Nick: "I still have the first way which you do not understand and you have not chosen to respond to that point. Do you not want to know if you are wrong?"

Against my better judgement go ahead and tell me a) what you think the First Way demonstrates, and b) what it demonstrates that I do not understand.

Duke of Earl said...

Then I lifted up mine eyes, and saw, and, behold, there stood before the river a ram which had two horns: and the two horns were high; but one was higher than the other, and the higher came up last. I saw the ram pushing westward, and northward, and southward; so that no beasts might stand before him, neither was there any that could deliver out of his hand; but he did according to his will, and became great. And as I was considering, behold, an he goat came from the west on the face of the whole earth, and touched not the ground: and the goat had a notable horn between his eyes. And he came to the ram that had two horns, which I had seen standing before the river, and ran unto him in the fury of his power. And I saw him come close unto the ram, and he was moved with choler against him, and smote the ram, and brake his two horns: and there was no power in the ram to stand before him, but he cast him down to the ground, and stamped upon him: and there was none that could deliver the ram out of his hand. Therefore the he goat waxed very great: and when he was strong, the great horn was broken; and for it came up four notable ones toward the four winds of heaven. Daniel 8:3-8

The ram which thou sawest having two horns are the kings of Media and Persia. And the rough goat is the king of Grecia: and the great horn that is between his eyes is the first king. Now that being broken, whereas four stood up for it, four kingdoms shall stand up out of the nation, but not in his power. Daniel 8:20-23

I point you towards Alexander the Great. Josephus has a story of Alexander coming to Jerusalem and being pleased with a reading of Daniel although I'm not confident of Josephus being a completely reliable reference.

Yes, I am well aware that because of the accuracy of its prophecies scholars have tried to date Daniel to post 300BC. However its mention of Balshazzar, a king unknown even to Herodotus, now known to be the son of Nabonidus, is an argument against dating it that late.

Also, excluding the Bible as a witness to fulfilled prophecies treats the Bible as one book, when it is a collection of books. If a later author writes of an event that fulfilled the prediction of an earlier prophet it is not a circular argument.

Also, you missed my very first definition of an angel, a messenger of God. If you encountered a messenger from God then you encountered an angel. By a variety of forms, it should be obvious that I was talking about a form capable of conveying a message.

As for the pagan deities. Have you noticed that Christians don't argue against their existence because their status, whether non-existent or merely non-authoritative, is irrelevant if Christianity is true.
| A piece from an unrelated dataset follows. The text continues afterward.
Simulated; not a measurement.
{"formula": "MgTa2O6", "space_group": "P4_2/mnm", "property": "point defect", "of": {"defect": "Ta on Mg's site"}, "method": {"name": "HSE06 supercell at one k-point, with the atoms held where r²SCAN left them after a search in PBEsol, and corrected for its size", "program": "VASP 6.6.1, with our DFT code for the band gap and the permittivities, and pydefect 0.10.1 for the correction", "known_error": "This sort of defect wasn't checked systematically, but donors' levels deeper than 0.1 eV were 0.3 eV from measured ones on average, and anion vacancies' 0.5 eV."}, "notes": ["Charges from +3 to +1 were calculated, in a supercell of 90 atoms whose images lie 10.3 Å apart. There, at one mean-value k-point, away from Γ, VASP relaxed nine defect structures with PBEsol, and then, with r²SCAN, the best at each charge that the defect held. A relaxation stops, often at its first step in the second functional, once it is predicted to gain under 4 meV more in the first or 8 meV in the second, and that gain is counted. One that runs out of steps may have up to 50 meV left. The size correction (after Kumagai and Oba) uses a static permittivity of 31 to 32 by axis.", "VASP then ran HSE06 on four of the defect's structures and on the perfect cell, with the atoms held. Those are the states that were stable in r²SCAN or might become so, and the hybrid hasn't tested any other charge. The valence-band top is the perfect cell's highest level, moved by r²SCAN's step from its k-point to the true top, and the gap of 4.4 eV is HSE06's by our DFT code. These values leave out spin–orbit coupling, which hardly changes the ground state's gap.", "Where Ta has a partly filled d or f shell, its levels are less sure, since its structures and spins are r²SCAN's, and a hybrid too can misplace such a shell.", "Only the nearest neighbours are listed, so longer bonds may be left out.", "The remaining notes are on the crystal's structure and ground state.", "A real form can lie above another if it is made at high pressure or temperature. DFT can also misrank two forms, as r²SCAN puts rutile above anatase, and hcp Co above bcc.", "In a wide-gap oxide of Ti, V, Nb, Ta, Mo or W, the gap in r²SCAN is typically 0 to 15% below the measured edge of absorption, by our tests."], "caution": "Some of these results are doubtful; see the notes after them.", "structure": {"cell": {"a": 4.724, "c": 9.191}, "sites": [["Mg", "2a", 0, 0, 0], ["Ta", "4e", 0, 0, 0.3322], ["O", "4f", 0.3106, 0.3106, 0], ["O", "8j", 0.2977, 0.2977, 0.3244]], "relaxed_in": "r²SCAN", "starting_structure": "a measured one from the Crystallography Open Database"}, "values": {"host_band_gap_eV": 4.4, "stable_charges": [3, 2, 1, 0], "further_charges_may_be_stable": true, "transition_levels": [{"charges": "+3/+2", "above_valence_band_eV": 3.84, "below_conduction_band_eV": 0.56}, {"charges": "+2/+1", "above_valence_band_eV": 4.01, "below_conduction_band_eV": 0.39}, {"charges": "+1/0", "above_valence_band_eV": null, "below_conduction_band_eV": null}]}, "ground_state": {"method": "r²SCAN", "program": "our DFT code", "energy_above_hull_meV_per_atom": 6, "magnetic_order": "none"}, "notes_on_the_results": {"notes": ["As the Fermi level rises through the gap, the defect's charge goes from +3 to +2, then +1, then 0. (+3/+2) lies 3.84 eV above the valence-band top and 0.56 eV below the conduction-band bottom. (+2/+1) lies 4.01 eV above the valence-band top and 0.39 eV below the conduction-band bottom. (+1/0) isn't settled: at a charge of 0, its electron might trap itself in so polar a crystal, and no distortion that would trap it was calculated. It isn't known whether the defect can turn negative.", "Counting from the valence-band top, the study from r²SCAN's energies, in the same gap, has (+3/+2) at 3.58 eV; (+2/+1) unsettled at 4.21 eV; (+1/0) not settled. That study's energy at a charge of +2 isn't plain r²SCAN's, whose self-interaction tends to spread a carrier. The trapped electron's energy is taken from its orbital, as calculated in the same structure without that carrier.", "At a charge of +3, it has 6 O at 1.98 to 2.01 Å, where Mg had 6 O at 2.08 to 2.11 Å. At a charge of +2, with one unpaired electron and 68% of the atoms' spin on one Ta, it has 6 O at 2.01 to 2.07 Å, where Mg had 6 O at 2.08 to 2.11 Å. At a charge of +1, it has 6 O at 2.02 to 2.09 Å, where Mg had 6 O at 2.08 to 2.11 Å.", "With self-interaction taken out, the study in r²SCAN traps an electron 0.83 eV from the conduction-band bottom, at a charge of +2. Methods can differ by half an eV or more on such a carrier, even on one structure.", "The charge +2 is stable by only 0.08 eV, which is within this method's error, so it may not be stable at all. In such a compound of Ta, HSE06's gap may be too wide as well as too narrow, and the levels' depths err with it.", "The remaining notes are on the crystal's structure and ground state.", "The crystal lies 6 meV per atom above another structure of this formula, one built by analogy with a form of CdTa₂O₆, in space group Pbcn."]}, "run_times": {"this_property": ["Our DFT code, r²SCAN single point (18 atoms, 75 k-points): 5 s on 4 vCPUs (Intel Xeon 6975P-C).", "Our DFT code, HSE06 single point with band energies (18 atoms, 32 k-points, bands at 1 k-point): 23 s on 16 vCPUs (AMD EPYC).", "Our DFT code, r²SCAN single point with band energies (18 atoms, 108 k-points, bands at 4 k-points): 11 s on 4 vCPUs (AMD EPYC).", "Our DFT code, r²SCAN DFPT Γ-point phonons, permittivity and Born charges with their ground state (18 atoms, 75 k-points, further k-points of its own for the field's response): 22 s on 16 vCPUs (AMD EPYC).", "pydefect, finite-size charge corrections, 23 runs: 2 to 4 s each on 4 vCPUs, summing to 55 s.", "Its runs, timed or not, include those on the perfect crystal, and the semilocal search for the defect's structures."]}}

The first commandment forbids us placing them beside YHWH in authority whether they exist or not.

That is why, if atheists are to be taken seriously, they actually have to come up with some argument that isn't, "well what about those gods?" The Christian response is simply, "what about them?"
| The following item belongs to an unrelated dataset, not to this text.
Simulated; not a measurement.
{"formula": "Zr3Tc2Cu", "space_group": "P4/mmm", "property": "optical response and colour of a metal", "method": {"name": "r²SCAN", "program": "dft", "known_error": "In our tests on 21 metals, its reflectance near 633 nm missed the measured one by 4 percentage points in the median, but by 19 to 28 in copper, TiN and AuAl₂, and in an earlier test by 38 in VN."}, "notes": ["The spectrum is that of independent particles, without local fields or spin–orbit coupling. The free electrons' damping isn't calculated, but taken as 0.1 eV. The transitions between bands are smeared by 0.1 eV, and their lifetimes, which would smooth peaks and dips, are left out.", "A reflectance is a flat surface's at normal incidence, and the colour is that of its mirror reflection in daylight. They and ε are means over polarisations. The film is free-standing and has that mean ε, and the sunlight is AM1.5G. The sphere is far smaller than the wavelength, and a value for a range is a mean over photon energy. The dip is the lowest clear local minimum from 390 to 750 nm, and its place is only rough.", "The lowest plasmon is taken as the first energy at which ε₁ rises through zero with an ε₂ under 2, or under 5 if that zero is sharp. The strongest peak of energy loss can lie far higher. Over 8 eV ε₁ often grazes zero, so the plasmon can be many eV wide, and another zero could have counted. Its energy hasn't been tested against measurement."], "values": {"unscreened_plasma_energy_of_free_electrons_eV": 5.03, "least_unscreened_plasma_energy_over_polarisations_eV": 4.79, "polarisation_of_plasmon_and_onset": "along c", "lowest_plasmon_eV": 12.45, "interband_onset_eV": null, "reflectance_percent": {"450 nm": 55, "550 nm": 50, "633 nm": 48, "650 nm": 47}, "permittivity_at_633_nm": {"ε1": 9.8, "ε2": 19}, "dip_in_reflectance": {"wavelength_nm": 660, "reflectance_percent": 47}, "interband_ε2": {"0.5 eV": 36, "0.75 eV": 20, "1 eV": 20, "1.25 eV": 24, "1.5 eV": 21, "2 eV": 20, "3 eV": 23, "5 eV": 12}, "colour_CIELAB": {"L*": 77, "a*": -1, "b*": -4, "C*": 4}, "sunlight_absorbed_by_an_opaque_piece_percent": 44, "daylight_through_a_10_nm_film_percent": 19, "width_of_hyperbolic_range_eV": 0.0, "absorption_of_a_small_sphere_in_water_um2_per_um3": {"400 to 700 nm": 9.3, "700 to 1350 nm": 5.8}, "mean_interband_ε2_from_800_to_2500_nm": 23}, "structure": {"cell": {"a": 3.304, "c": 9.678}, "sites": [["Zr", "1a", 0, 0, 0], ["Zr", "2g", 0, 0, 0.3294], ["Tc", "2h", 0.5, 0.5, 0.173], ["Cu", "1d", 0.5, 0.5, 0.5]], "relaxed_in": "r²SCAN", "starting_structure": "a calculated one from the Open Quantum Materials Database"}, "ground_state": {"method": "r²SCAN", "program": "dft", "energy_above_hull_meV_per_atom": 0, "magnetic_order": "none"}, "notes_on_the_results": {"notes": ["The free electrons' plasma energy is 5.03 eV (4.8 across c and 5.5 along c). The plasmon is given for light polarised along c, where the crystal conducts best. That polarisation's ε₁ first rises through zero at 1.51 eV, but with an ε₂ of 12 that is too damped to count as a plasmon. The lowest zero that is sharp, or has little loss, is the plasmon at 12.45 eV.", "Up to 8 eV, the mean ε₂ of the transitions between bands has local peaks of 25 at 1.3 eV and 27 at 2.5 eV. For light polarised along c, the ε₂ of the transitions between bands is already over 1 at 0.3 eV, the lowest energy that is looked at, so no onset is given. A clear window, in which it stays under 1 just above the plasmon, is looked for only where the plasmon lies under 5 eV.", "At 633 nm, depending on the polarisation, it reflects 51% across c and 43% along c, a contrast of 8 points.", "The absorption of a small sphere of it in water has no strong, clear peak between 0.5 and 5 eV, but rises to 43 μm² per μm³ by 5 eV. The sphere's plasmon needs ε₁ near −3.5 and a small ε₂.", "From 0.88 eV to 1.51 eV, ε₁ is negative for one polarisation and positive for another, and that is the widest of several such stretches. But to count as hyperbolic it has to be larger in size than ε₂ in both, and no such range is 0.05 eV wide. Within that stretch it comes nearest at 1.16 eV, where ε is 11 + 28i across c and −11 + 17i along c."]}, "run_times": {"this_property": ["r²SCAN single point with independent-particle optics (6 atoms, 588 k-points, 147-point k-mesh for the optics, 101 bands, k·p interpolation between the k-points): 93 s on 4 vCPUs (Intel Xeon)."]}}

Remember, if you could produce an argument that showed that Zeus existed, you wouldn't be refuting Christianity, you'd be refuting atheism.

Tony Hoffman said...

Duke, I asked you for a reference being fulfilled outside the Bible, and you gave me a reference to... Daniel. As you acknowledge, this is probably the book of the Old Testament with the most historical problems, and I believe it is the leading candidate in the Old Testament for apocrypha. Even if it wasn't, using your source as evidence for it's claim is circular, and I won't accept it for the same reason you wouldn't accept my claim that I can see into the future because I have a piece of paper where I wrote that I can see into the future.

Prophecy is often claimed  by religions that seek to assume the mantle of authentic access to a power many people hope exists. It is commonly acknowledged that the Bible contains no information that could not have been known to its authors, and none that was discovered  subsequently. This isn't just my interpretation, but a matter of unbiased analysis. You've given me no reason yet to think otherwise.

Duke: "I point you towards Alexander the Great. Josephus has a story of Alexander coming to Jerusalem and being pleased with a reading of Daniel although I'm not confident of Josephus being a completely reliable reference."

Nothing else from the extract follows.